Jacobson’s article is interesting in its use of words. He says that police who operate in secret are not secret police if they operate under rule of law. Good heavens! Secret police operate in secret because they want to escape rule of law. You turn over a rock, and you do not expect to find beautiful organisms growing underneath. You expect to find sun-starved Gollum in his cave, tending to his ring of power. If the FBI or any police force wished to obey the law, they would not need secrecy.
More significantly, you can hardly say we have rule of law anywhere anymore. Government authorities do what they like. They pretend to operate under rule of law, because perceptions of lawfulness work to their advantage. That is certainly the case for the FBI. The more people believe the FBI represents lawful authority, the more freedom the agency has to deviate from it.

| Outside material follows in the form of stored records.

DFT results

According to r2SCAN, the (110) surface of Cr2As (space group P4/nmm) (ending in half a plane of Cr over CrAs) has an on-site magnetic moment μ of the outermost Cr atoms of 3.51 μB.
According to r2SCAN, the (010) surface plane of double perovskite Sr2YIrO6 (space group P2_1/c, no. 14) (outermost layer O, subsurface O and Sr) has an on-site magnetic moment μ of the outermost Ir atoms of 0.73 μB.
At the r2SCAN+U level, the (10-14) surface plane of F6 Ni1 Sn1 (space group R-3, no. 148) (outermost layer a half-occupied layer of F, subsurface a half-occupied layer of F and NiSnF2) shows an on-site magnetic moment μ of the outermost Ni atoms of 1.70 μB.
At the r2SCAN+rVV10 level, the (10-2) surface of LaYb3S6 (space group P21/m) (ending in La over S) shows an on-site magnetic moment μ of the outermost Yb atoms of 0.61 μB.
According to r2SCAN, the (100) surface plane of AuBe5-type HfNi5 (outermost layer a half-occupied layer of Ni, subsurface 2 Ni) has an on-site magnetic moment μ of the outermost Ni atoms of 0.71 μB.
At the r2SCAN level, the (100) surface plane of Co1 Pd3 (space group P4/mmm, no. 123) (outermost layer a half-occupied layer of Pd, subsurface CoPd) shows an on-site magnetic moment μ of the outermost Pd atoms of 0.33 μB and an on-site magnetic moment μ of the outermost Co atoms of 2.27 μB.
According to r2SCAN, the (201) surface of Mo2FeB2 (space group P4/mbm) (ending in B over Mo) has an on-site magnetic moment μ of the outermost Fe atoms of 2.64 μB.
At the r2SCAN+U level, the (10-10) surface of FePtSbO6 (space group P-31c) (ending in half a plane of Fe2O4 over PtSbO4) shows an on-site magnetic moment μ of the outermost Fe atoms of 3.69 μB.
At the r2SCAN level, the (101) surface plane of α-V5As3 (outermost layer V, subsurface As) shows an on-site magnetic moment μ of the outermost V atoms of 1.71 μB.
At the r2SCAN level, the (112) surface plane of Cr1 Rh2 Sn1 (space group I4/mmm, no. 139) (outermost layer Cr1 Rh2 Sn1, subsurface Cr1 Rh2 Sn1) shows an on-site magnetic moment μ of the outermost Cr atoms of 3.39 μB.
At the r2SCAN+U level, the (110) surface plane of Fe2 Mg3 O7 (space group Cmc2_1, no. 36) (outermost layer O, subsurface Mg and O) shows an on-site magnetic moment μ of the outermost Fe atoms of 3.13 μB.
According to r2SCAN+U, the (01-12) surface of CaMn(BO3)2 (space group R-3) (ending in half a plane of O over B, O, half a plane of O and CaMn) has an on-site magnetic moment μ of the outermost Mn atoms of 2.71 μB.
According to r2SCAN, the (01-12) surface plane of Hf1 Sn4 Ti6 (space group R-3m, no. 166) (outermost layer Sn, subsurface 2 Ti) has an on-site magnetic moment μ of the outermost Ti atoms of 0.45 μB.
According to r2SCAN+rVV10, the (20-1) surface of Cu2(OH)3Cl (space group P21/m) (ending in 2 O over H) has an on-site magnetic moment μ of the outermost Cu atoms of 0.66 μB.
At the r2SCAN+rVV10 level, the (001) surface of AuCrTe4 (space group P2/m) (ending in half a plane of Te over half a plane of Au, half a plane of Te and Te) shows an on-site magnetic moment μ of the outermost Cr atoms of 3.25 μB.
According to r2SCAN, the (001) surface plane of orthorhombic calcium ferrate(IV) (outermost layer 2 O, subsurface O) has an on-site magnetic moment μ of the outermost Fe atoms of 2.86 μB.
At the r2SCAN level, the (10-11) surface plane of F6 Rh1 Zn1 (space group R-3, no. 148) (outermost layer a half-occupied layer of Zn, subsurface F) shows an on-site magnetic moment μ of the outermost Rh atoms of 0.53 μB.
At the r2SCAN level, the (10-11) surface plane of Co3 Si1 (space group P6_3/mmc, no. 194) (outermost layer 2 Co, subsurface CoSi) shows an on-site magnetic moment μ of the outermost Co atoms of 1.82 μB.
At the r2SCAN+U level, the (100) surface plane of Fe1 O7 P2 Sr1 (space group P2_1/c, no. 14) (outermost layer SrO, subsurface PO) shows an on-site magnetic moment μ of the outermost Fe atoms of 3.28 μB.
At the r2SCAN+U level, the (0001) surface plane of F6 Mn1 Pt1 (space group R-3, no. 148) (outermost layer a half-occupied layer of Mn, subsurface 3 F) shows an on-site magnetic moment μ of the outermost Mn atoms of 4.15 μB.
At the r2SCAN+U level, the (110) surface plane of chromium(II) chloride (space group Pnnm, no. 58) (outermost layer Cl, subsurface Cl and 2 Cr) shows an on-site magnetic moment μ of the outermost Cr atoms of 3.42 μB.
At the r2SCAN level, the (100) surface plane of Eu1 Pd2 Sb2 (space group P4/nmm, no. 129) (outermost layer Eu1 Pd2 Sb2, subsurface Eu1 Pd2 Sb2) shows an on-site magnetic moment μ of the outermost Eu atoms of 6.89 μB.
At the r2SCAN+U level, the (11-1) surface plane of B2 Fe1 Mn1 O6 (space group P-1, no. 2) (outermost layer 2 O, subsurface MnFeB2O2) shows an on-site magnetic moment μ of the outermost Fe atoms of 3.86 μB and an on-site magnetic moment μ of the outermost Mn atoms of 3.34 μB.
According to r2SCAN, the (131) surface plane of Co1 Ge2 La1 (space group Cmcm, no. 63) (outermost layer Co, subsurface Ge) has an on-site magnetic moment μ of the outermost Co atoms of 1.66 μB.
According to r2SCAN, the (100) surface of Ca3Ru2O7 (space group P2/c) (ending in O over Ca) has an on-site magnetic moment μ of the outermost Ru atoms of 1.13 μB.
At the r2SCAN level, the (20-1) surface plane of Mn3 Sc2 W1 (space group C2/m, no. 12) (outermost layer a half-occupied layer of W, subsurface Sc) shows an on-site magnetic moment μ of the outermost W atoms of 0.27 μB.
According to r2SCAN+U, the (10-17) surface plane of Ba2 La2 Ni1 O12 Te2 (space group R-3, no. 148) (outermost layer O, subsurface O, a half-occupied layer of Ni, BaLa, TeO, O and O) has an on-site magnetic moment μ of the outermost Ni atoms of 1.50 μB.
At the r2SCAN+rVV10 level, the (11-1) surface plane of Se4 V1 (space group C2/c, no. 15) (outermost layer 2 Se, subsurface Se) shows an on-site magnetic moment μ of the outermost V atoms of 1.18 μB.
According to r2SCAN, the (01-1) surface of Cu9O2(PO4)4(OH)2 (space group P-1) (ending in O over Cu) has an on-site magnetic moment μ of the outermost Cu atoms of 0.58 μB.
At the r2SCAN+U level, the (011) surface plane of iron(III) tantalate (space group P2/c, no. 13) (outermost layer O, subsurface Fe) shows an on-site magnetic moment μ of the outermost Fe atoms of 3.77 μB.
According to r2SCAN, the (110) surface plane of chromium tetraphosphide (space group C2/c, no. 15) (outermost layer a half-occupied layer of P, subsurface P) has an on-site magnetic moment μ of the outermost Cr atoms of 2.44 μB.
According to r2SCAN, the (100) surface of Ba4YCo3O12 (space group C2/m) (ending in O over Ba) has an on-site magnetic moment μ of the outermost Co atoms of 2.05 μB.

DFT results

Task: estimate the HSE06 ΔSCF on r2SCAN+rVV10 geometries result for a surface O atom (bonded to H and Zn, and to Si of the adsorbate; donating an H bond to O; 0.1 Å above the adsorbate-free surface's top heavy atom) beside reacted SiH2I2 (split into SiH2 (on O), I (on Zn) and I (on In)) on amorphous InGaZnO4 with 6.9 OH groups/nm² (coverage 0.86 per nm²) (remark: its lab check passed, but had no case like this; one small patch, and a learned potential made the glass; the surface is metastable, as it has a lower form; other products may be lower).
Answer: O 1s core-level binding energy (CLBE, from the surface's pre-adsorption vacuum level, aligned to one measured peak) 536.78 eV and XPS chemical shift of O 1s from the substrate component 2.25 eV

Q: What does r2SCAN+rVV10 give for polar orthorhombic (Pca21) ZrO2 with Sr on 6.25% of the cation sites and Mo on 6.25% of the cation sites (stress-free, one quasi-random Zr28Sr2Mo2O64 cell) (remark: not checked against measurements; uncertain, as one strain is very soft)?
A: The polycrystalline bulk modulus in the Hill approximation is 166 GPa and the shear modulus (Voigt–Reuss–Hill average) is 90 GPa.

Q: What does RPBE//rev-vdW-DF2 give for the reaction Ir(Me-amd)* + H* → Ir* + HMe-amd* on Ir(111) (HMe-amd: N,N'-dimethylacetamidine, Me-amd: N,N'-dimethylacetamidinate) (remark: this method puts whole depositions too far uphill)?
A: The reaction energy with each species adsorbed separately is 1.26 eV.

Q: What does PBEsol ΔSCF on r2SCAN+rVV10 geometries give for a Si atom (in ClH3NSi; bonded to H, N and Cl, and to N of the surface) of the adsorbed product of the step N-SiHCl2* + NH3 → N-SiHCl(NH2)* + HCl (earlier: SiHCl3 binds at N-H and loses Cl as HCl) on β-Si3N4(0001) slab terminated by 6.0 NH2 and 6.0 NH per square nanometer of surface (coverage 0.67 per nm²) (remark: not checked against measurements; the product may have lower forms)?
A: The E_B(Si 2p3/2) − E_B(Si 2p3/2 of gaseous SiHCl3, site bonded to H and 3 Cl) is -3.43 eV.

Q: What does r2SCAN+rVV10 give for tetragonal (P42/nmc) ZrO2 with Sr on 3.12% of the cation sites and compensating vacancies on 1.56% of the O sites (clamped to the polar phase's (111) plane at -3% biaxial strain, in its own lowest orientation, one quasi-random Zr31SrO63 cell) (remark: the tetragonal cell is distorted, and is tetragonal only on average)?
A: The average transverse effective charge Z*_T of Sr is 2.65 e, the average transverse effective charge Z*_T of Zr is 5.26 e and the average transverse effective charge Z*_T of O is -2.63 e.

Task: estimate the transition-state theory on ωB97M-V//r2SCAN+rVV10 result for the reaction Ge-H* + HfCl4 → Ge-HfCl3* + HCl (ligand exchange on a hydrogen-ended surface) on H-terminated Ge(111) with one H per top-layer Ge atom (1.25 nm² cell) (remark: not checked against measurements).
Answer: log10 of the rate in s⁻¹ per unoccupied site for gas-phase reactant at 1 Torr crossing the barrier at 100 °C -18.8, log10 of the rate in s⁻¹ per unoccupied site for gas-phase reactant at 1 Torr crossing the barrier at 200 °C -14.6, log10 of the rate in s⁻¹ per unoccupied site for gas-phase reactant at 1 Torr crossing the barrier at 300 °C -11.7, log10 of the rate in s⁻¹ per unoccupied site for gas-phase reactant at 1 Torr crossing the barrier at 400 °C -9.7, log10 of the rate constant in s⁻¹ from the adsorbed state at 100 °C -13.2 and log10 of the rate constant in s⁻¹ from the adsorbed state at 200 °C -7.7

Q: What does r2SCAN + T-matrix and Boltzmann transport give for the point defect Mo_{C} in 4H-SiC (4H polytype, hexagonal (h) C site, charge +2, Mo relaxed off the site, like an interstitial beside a vacancy, no free-carrier scattering, 1e20 defects/cm³, averaged over directions) (remark: this method missed its lab check on dopants that give free carriers; the defect's scattering is probably a little low)?
A: The κ_L reduction at room temperature is 72 % and the defect-induced thermal resistivity at room temperature is 6.0 m K/kW.

Task: estimate the r2SCAN with a full core hole result for a hydroxyl's O at interstitial H (charge +1) in amorphous mixed oxide of indium, gallium and zinc in the atomic proportions 1:1:4 (remark: such values missed their lab check; a learned potential made the glass; some sites include a lasting rearrangement of the glass).
Answer: average centre of mass of the K-edge X-ray absorption spectra of the 4 oxygen atoms bound to 1 In and 2 Zn, taken between 528 and 548 eV with 1 eV broadening on an energy axis calibrated to the measured ZnO peak 539.51 eV, site-averaged O K-edge XANES centroid for O coordinated by 3 Zn (3 sites, range 528–548 eV, broadening 1 eV, aligned to the experimental ZnO peak) 539.44 eV, O K-edge onset shift relative to the same atom without the defect, averaged over 15 sites 1.76 eV, edge-onset shift ΔE in the O K-edge absorption spectrum versus the same atom in the defect-free host, lowest of 15 sites 1.24 eV, O K-edge XANES onset shift vs. the same atom without the defect (max of 15 sites) 2.39 eV and site-to-site variation in the shift of the oxygen K-edge onset (1σ, 15 sites) 0.30 eV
Calculated properties

We ran DFT-PBE on a neutral N vacancy (site 3 of 3) in TaNb4N5 (P-6m2) (40-atom cell) and found that its mean outward shift of the defect site's first shell of neighbours is 0.016 Å and its largest shift of a host atom is 0.021 Å.
We ran vdW-DF-C09 on a Sb$_{Mo}$ center (site 3 of 3) in WMo$_{3}$S$_{7}$Te (P3m1, trigonal) (1 out of 9) (remark: doubtful: it includes the strain energy of another functional's geometry) and found that its substitution energy is 4.42 eV.
We ran DFT-r2SCAN on Hg substituting for Al (next to 6 Al, 2 Cu and 4 Mo) in Mo2CuAl5 (P4/mmm) (20% Hg) (remark: doubtful) and found that its density of states within about 0.4 eV of the Fermi level is 0.401 states/eV per atom.
We ran DFT-PBE on ScGaMgO$_{4}$(11$\bar{2}$0) surface (R3m, rhombohedral) (6.7 Å slab) and found that its surface energy is 1.08 J/m².
We ran DFT-PBE on Ag substituting for Au (site 2 of 3) in Pt6Au5Zn (P-6m2) (20% Ag) and found that its density of states within about 0.4 eV of the Fermi level is 0.493 states/eV per atom.
When Pb$_{5}$S$_{4}$Se(11$\bar{2}$0) surface (R$\bar{3}$m, rhombohedral) (6.3 Å slab) is calculated with DFT-PBE, the calculated band gap is 0.00 eV.
We ran DFT (LDA) on Zn$_{2}$SnGeP$_{4}$ (I$\bar{4}$, tetragonal) and found that its volume is 20.7 Å³ per atom.
When a nanosheet of TiS$_{2}$ (P$\bar{3}$m1, trigonal) (thickness 1 layer) is calculated with rVV10 (remark: doubtful), the density of states within about 0.2 eV of the Fermi level is 0.148 states/eV per atom.
We ran DFT-PBEsol on a (111) film of LuGa3 (about 10 Å thick, with Al for the outermost Ga) (remark: doubtful) and found that its density of states within about 0.2 eV of the Fermi level is 0.420 states/eV per atom.
We ran PW91 on the (11-20) surface of AlBN2 (R3m) (5.7 Å film) and found that its electron affinity is 2.63 eV.
In experiments on Nb3As (P42/n), the volume is 17.22 Å³/atom (diffraction). We ran PET-OMAD-S (machine-learned potential) on Nb$_{3}$As (Pm$\bar{3}$n, cubic) and found that its volume is 16.5 Å³ per atom.
We ran DFT-PBEsol on P substituting for Ge in zinc-blende GeC (F-43m) (1 in 16) (remark: doubtful) and found that its net spin moment of the cell is 0.304 μB and its largest spin moment on one atom is 0.005 μB.
We ran DFT (LDA) on a neutral V$_{P}$ center (site 1 of 4) in Al$_{5}$P$_{4}$As (R3m, rhombohedral) (relative to the pure elements, supercell of 30 atoms) and found that its defect formation energy is 4.21 eV.
We ran DFT-PBE on a N$_{O}$ center in rutile-type RuO$_{2}$ (1 out of 16) (remark: doubtful: it includes the strain energy of another functional's geometry) and found that its substitution energy is 2.26 eV.
We ran DFT-PBEsol on a neutral Mn vacancy in BaSrMn2O6 (P63/mmc) (40-atom cell) (remark: not the ground state) and found that its net spin moment of the cell is 17 μB and its largest spin moment on one atom is 2.117 μB.
We ran DFT-r2SCAN on Mo substituting for W (site 1 of 4) in W4SeTe7 (Pm) (1 in 8) (remark: doubtful: it includes the strain energy of another functional's geometry) and found that its substitution energy is -0.65 eV.
When a neutral H$_{i}$ center in SiSn (P1, triclinic) (Si-rich limit, 32-atom supercell) is calculated with PET-MAD-S 1.6 (machine-learned potential), the defect formation energy is 1.17 eV.
We ran PBE+D3 on Ge substituting for In (site 2 of 3) in a sheet of In5GaS6 (1 in 15) (remark: doubtful: it includes the strain energy of another functional's geometry) and found that its substitution energy is 1.38 eV.
We ran LAK on HfSi$_{3}$O$_{8}$ (Immm, orthorhombic) (remark: doubtful: it includes the strain energy of another functional's geometry) and found that its energy of formation is -2.94 eV per atom.
When a neutral V$_{Nb}$ center in A15 Nb$_{3}$Ge (periodic cell with 32 atoms) is calculated with DFT-PBEsol (remark: doubtful), the density of states within about 0.4 eV of the Fermi level is 0.922 states/eV per atom.
When Ga$_{2}$Al$_{2}$As$_{3}$Sb(11$\bar{2}$0) surface (R3m, rhombohedral) (4.2 Å slab) is calculated with DFT-PBE, the surface energy is 0.43 J/m².
When a Sb$_{S}$ center (6-fold site) in AgScS$_{2}$ (R3m, rhombohedral) (1 out of 14) is calculated with DFT-PBE (remark: doubtful: the moment doesn't fit the electron count, so bands are partly filled on this k-mesh), the calculated widest gap near the Fermi level is 0.784 eV and the calculated gap between filled and empty levels is 0.000 eV.
When the (11-20) surface of Pb2SnS2Se (P3m1) (4.3 Å film) is calculated with HSE06@PBE, the calculated smallest direct gap is 2.161 eV.
We ran DFT (LDA) on Sn$_{2}$SSe (Pmn2$_{1}$, orthorhombic) and found that its calculated widest gap near the Fermi level is 0.587 eV and its calculated gap between filled and empty levels is 0.587 eV.
When bulk Si3N4 (amorphous) is measured, the band gap is 5.0 eV (stoichiometric). We ran DFT-PBEsol on the (0001) surface of β-Si3N4 (P63/m) (4.4 Å film) and found that its calculated band gap is 1.23 eV.
As measured, WO3 (P4/nmm) has a volume of 13.83 Å³/atom (diffraction). When α-WO$_{3}$ (P4/nmm, tetragonal) is calculated with DFT-PBE, the volume is 14.3 Å³ per atom.
We ran DFT-r2SCAN on AlInGaAs$_{3}$ (Cc, monoclinic) and found that its energy of formation is -0.48 eV per atom.
When a sheet of WMoS4 (Pmmn) (2 layers) is calculated with PBE+D3(BJ), the electron affinity is 4.14 eV.
When TiMoN$_{2}$ (P$\bar{6}$m2, hexagonal) is calculated with PET-OMAD-S (machine-learned potential), the lowest optical phonon at the zone centre (negative if imaginary) is 203.9 cm⁻¹.
We ran DFT-PBE on K$_{3}$P(10$\bar{1}$0) surface (P6$_{3}$/mmc, hexagonal) (9.9 Å slab) and found that its work function is 1.97 eV.
We ran DFT (LDA) on RbKRe4As4 (C2/m) and found that its lattice constant a is 15.10 Å, its lattice constant b is 3.952 Å, its lattice constant c is 7.296 Å, its density is 9.123 g/cm³, its mean distance to the nearest neighbour is 2.654 Å and its β of the conventional cell is 102.1 °.
When InB$_{2}$P$_{2}$As (I$\bar{4}$m2, tetragonal) is calculated with DFT-PBEsol, the density of states within about 0.4 eV of the Fermi level is 0.071 states/eV per atom.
SOGGA11 gives La7Zr in Fm-3m a density of states within about 0.4 eV of the Fermi level of 1.582 states/eV per atom.
r²SCAN predicts that the In_Mg defect in Sr-Ca-Mg compound SrCa3Mg in Pm-3m (1 in every 6 substituted) has a mean distance from the doped site to its 8 nearest neighbours of 3.437 Å and a change in volume per atom of -1.572 %.
r²SCAN gives the Pt_Au^{0} defect (site 2 of 3) in Pt-Au-Cu compound PtAu2Cu3 in C2/m (36-atom supercell) a density of states within about 0.4 eV of the Fermi level of 0.296 states/eV per atom.
r²SCAN gives the V_Co^{0} defect in Ru-Co-Ni-Al compound Ru2CoNiAl4 in P4/mmm (32 atoms per supercell, pure elements as reference) a formation energy of 2.0 eV.
mBEEF predicts that ordered Rb0.5K0.5Mg3CdP3 in Fmm2 has an energy of mixing from KMg3CdP3 and RbMg3CdP3 in the Pmm2 structure of 0.666 meV/atom.
r2SCAN+SOC predicts that the Ag-Sn compound Ag2Sn in P-62m has a density of states within about 0.4 eV of the Fermi level of 0.297 states/eV per atom.
MS-B86bl gives the (10-10) face of Hf-Rh-Au-Al compound Hf3RhAu2Al3 in P-62m (17.3 Å thick layer) a density of states within about 0.2 eV of the Fermi level of 0.485 states/eV per atom.
MACE-MPA-0 (machine-learned potential) predicts that the copper cadmium aluminum selenide CuCd2AlSe4 in I-4 has an elastic constant C44 of 25.81 GPa, a highest zone-centre vibration of the computed cell of 321.8 cm⁻¹, a Poisson's ratio (Hill average) of 0.345, a longitudinal speed of sound in a polycrystal of 3.781 km/s, a transverse speed of sound in a polycrystal of 1.839 km/s and an elastic Debye temperature of 207.9 K.
PBEsol gives the Sc-Au-Cu compound Sc3Au2Cu in P-3m1 a formation energy of -0.6 eV per atom.
SOGGA predicts that the (110) face of Pt-Cu-Al compound PtCu2Al in F-43m (4.2 Å thick layer) (remark: doubtful) has a density of states within about 0.2 eV of the Fermi level of 0.403 states/eV per atom.
r²SCAN gives the V_Br^{0} defect (4-fold site) in potassium bromide KBr3 in R-3m (bromine-rich, 32 atoms/cell) a formation energy of 1.3 eV.
r2SCAN+rVV10 predicts that D019 Ni3In has a density of states within about 0.4 eV of the Fermi level of 0.840 states/eV per atom, a spin polarisation near the Fermi level of -42.46 % and a largest spin moment on one atom of 0.302 μB.
PBEsol gives the (100) face of ScSeS in P-1 (11.2 Å thick layer) a theoretical smallest direct gap of 0.452 eV.
r²SCAN gives BaPbRhGe2 in Fmm2 a density of states within about 0.4 eV of the Fermi level of 0.415 states/eV per atom, a shear modulus (Hill average) of 34.28 GPa, a Young's modulus (Hill average) of 89.33 GPa, a Poisson's ratio (Hill average) of 0.303, a longitudinal speed of sound in a polycrystal of 3.829 km/s and a transverse speed of sound in a polycrystal of 2.036 km/s.
PBEsol gives the Co-Ir-In compound Co3IrIn8 in P422 a density of 9.591 g/cm³, a mean distance to the nearest neighbour of 2.658 Å, a lattice constant a of 6.289 Å, a lattice constant c of 5.636 Å, a mean distance from Ir to its 10 nearest neighbours of 2.745 Å and a mean distance from Co to its 10 nearest neighbours of 2.701 Å.
rMS-RPBEl predicts that the Si_Al defect (site 1 of 3) in h-TiAl2 (1 in every 24 substituted) (remark: doubtful: it includes the strain energy of another functional's geometry) has a substitution energy of 0.0 eV.
HSE06 predicts that the strontium ruthenium cobalt germanide Sr2RuCo3Ge4 in C222 has a density of states within about 0.4 eV of the Fermi level of 0.257 states/eV per atom.
r²SCAN predicts that Sc2GeTe4 in P-1 has a formation energy of -1.0 eV per atom.
HISS gives the (11-20) face of Cd3STe2 in P3m1 (4.4 Å thick layer) a theoretical smallest direct gap of 3.168 eV.
PET-OMAD-S (machine-learned potential) gives AgTaSe2S in Cmc2_1 a transverse speed of sound in a polycrystal of 1.880 km/s and an elastic Debye temperature of 233.4 K.
Stillinger-Weber (force field) gives the zinc cadmium mercury sulfide Zn3CdHg2S6 in P1 a bulk modulus of 70 GPa.
HSE06 predicts that Bi2OS2 in Ibam has a theoretical widest gap near the Fermi level of 2.206 eV and a theoretical gap between filled and empty levels of 2.206 eV. Experimentally, Bi2OS2 (tetragonal layered, CeOBiS2 type, P4/nmm) has a band gap of 0.99 eV (powder, diffuse reflectance).
r2SCAN+rVV10 gives the Nb_W defect in ordered W0.5Mo0.5SSe in Pmn2_1 (1 in every 4 substituted) a substitution energy of -0.9 eV.
r2SCAN+SOC predicts that the (101) face of Hf-Ru-Zn compound Hf5Ru4Zn in P4/mmm (12.6 Å thick layer) has a work function of 3.8 eV.
r²SCAN predicts that the (100) face of MgSO4 in I-4 (5.2 Å thick layer) has an ionization potential of 8.6 eV.
r²SCAN gives the Pt-Ag compound Pt8Ag in P-31m a density of states within about 0.2 eV of the Fermi level of 1.373 states/eV per atom.
r²SCAN gives the Ar_i^{0} defect in titanium aluminum antimonide Ti10Al3Sb3 in P-62m (32-atom supercell) a density of states within about 0.4 eV of the Fermi level of 0.705 states/eV per atom.
HSE06 predicts that the N_i^{0} defect in Pt-Ag compound Pt3Ag4 in R3 (silver-rich, 28 atoms/cell) (remark: doubtful: it includes the strain energy of another functional's geometry) has a formation energy of 2.5 eV.
PBEsol gives the In_Ga^{0} defect (site 2 of 3) in ordered In0.5Ga0.375Al0.125Sb in Pm (32 atoms per supercell, pure elements as reference) a formation energy of 0.1 eV.
optB88-vdW predicts that the Ge_P defect in LaPS in Pnma (1 in every 8 substituted) (remark: doubtful) has a net spin moment of the cell of 0.433 μB and a largest spin moment on one atom of 0.082 μB.
BEEF-vdW predicts that the He_i^{0} defect in Ta-Nb-Mo compound Ta4NbMo3 in Pmmm (32 atoms per supercell, pure elements as reference) (remark: doubtful: it includes the strain energy of another functional's geometry) has a formation energy of 4.2 eV.
PBEsol gives the (010) face of scandium lead bismuth oxide ScPb2BiO6 in P2_1/c (8.8 Å thick layer) a surface energy of 0.9 J/m².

A foundational principle of our republic is that unchecked authority is lawless authority. Secrecy enables agencies like the FBI to operate unchecked. As long as the agency operates in secret, its authority is by definition illegal. Rule of law and legitimate authority both require transparency. We all know that. Jacobson ought to know it. The pretense of legality founded on secrecy – where we accept secrecy as a condition of security, then illogically liken security with rule of law – can’t continue. We already have no respect for institutions that claim to protect us.
In the end, secret police are neither police, nor secret. They are just storm troopers who run around with impressive gear to intimidate people.